* **Task directions**
Both the line below containing "- a 4-atom Au" and the line containing "O 4.833 1.972 2", along with every line between them, should be repeated exactly; no other line belongs in the answer.

* **Provided data**
Relaxed structures: In3Ga2BN6

Hydrostatic pressure was applied to In3Ga2BN6. The atoms and the lattice relaxed at each pressure.

In3Ga2BN6 (P3m1), at 2.5 GPa, relaxed in PBE (VASP):
{"group": "P3m1", "cell": {"a": 3.298, "c": 16.244}, "sites": [["B", "1a", 0, 0, 0.3545], ["Ga", "1c", "2/3", "1/3", 0.4838], ["Ga", "1c", "2/3", "1/3", 0.8298], ["In", "1a", 0, 0, 0.0028], ["In", "1a", 0, 0, 0.6573], ["In", "1c", "2/3", "1/3", 0.1897], ["N", "1a", 0, 0, 0.1338], ["N", "1a", 0, 0, 0.4457], ["N", "1a", 0, 0, 0.7902], ["N", "1c", "2/3", "1/3", 0.3231], ["N", "1c", "2/3", "1/3", 0.6017], ["N", "1c", "2/3", "1/3", 0.9476]]}

In3Ga2BN6 (P3m1), at 5 GPa, relaxed in PBE (VASP):
{"group": "P3m1", "cell": {"a": 3.277, "c": 16.194}, "sites": [["B", "1a", 0, 0, 0.3543], ["Ga", "1c", "2/3", "1/3", 0.4839], ["Ga", "1c", "2/3", "1/3", 0.8297], ["In", "1a", 0, 0, 0.0031], ["In", "1a", 0, 0, 0.6575], ["In", "1c", "2/3", "1/3", 0.19], ["N", "1a", 0, 0, 0.1337], ["N", "1a", 0, 0, 0.4456], ["N", "1a", 0, 0, 0.7902], ["N", "1c", "2/3", "1/3", 0.3231], ["N", "1c", "2/3", "1/3", 0.6016], ["N", "1c", "2/3", "1/3", 0.9474]]}

In3Ga2BN6 (P3m1), at 7.5 GPa, relaxed in PBE (VASP):
{"group": "P3m1", "cell": {"a": 3.257, "c": 16.15}, "sites": [["B", "1a", 0, 0, 0.354], ["Ga", "1c", "2/3", "1/3", 0.484], ["Ga", "1c", "2/3", "1/3", 0.8297], ["In", "1a", 0, 0, 0.0033], ["In", "1a", 0, 0, 0.6578], ["In", "1c", "2/3", "1/3", 0.1903], ["N", "1a", 0, 0, 0.1335], ["N", "1a", 0, 0, 0.4455], ["N", "1a", 0, 0, 0.7902], ["N", "1c", "2/3", "1/3", 0.3231], ["N", "1c", "2/3", "1/3", 0.6014], ["N", "1c", "2/3", "1/3", 0.9472]]}

Relaxed structures from a DFT study of these cases:
- a 2-atom Au cluster on bare wurtzite ZnO(10-10)
- a single Au adatom on bare wurtzite ZnO(10-10)
- a 3-atom Au cluster on bare wurtzite ZnO(10-10)
- a 4-atom Au cluster on bare wurtzite ZnO(10-10)
- a 5-atom Au cluster on bare wurtzite ZnO(10-10)
- a 6-atom Au cluster on bare wurtzite ZnO(10-10)

They can include metastable forms and reference structures, such as a clean host or a free molecule. Learned potentials proposed many of the starting structures, and made any amorphous part.

A slab (Au6O64Zn64), relaxed in rev-vdW-DF2 with the first 64 atoms held:
134
Lattice="12.9027 0 0 0 10.3924 0 0 0 27.8" pbc="T T F"
O 1.607 1.972 2
O 4.833 1.972 2
O 8.059 1.972 2
O 11.284 1.972 2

* **Written answer**
- a 4-atom Au cluster on bare wurtzite ZnO(10-10)
- a 5-atom Au cluster on bare wurtzite ZnO(10-10)
- a 6-atom Au cluster on bare wurtzite ZnO(10-10)

They can include metastable forms and reference structures, such as a clean host or a free molecule. Learned potentials proposed many of the starting structures, and made any amorphous part.

A slab (Au6O64Zn64), relaxed in rev-vdW-DF2 with the first 64 atoms held:
134
Lattice="12.9027 0 0 0 10.3924 0 0 0 27.8" pbc="T T F"
O 1.607 1.972 2
O 4.833 1.972 2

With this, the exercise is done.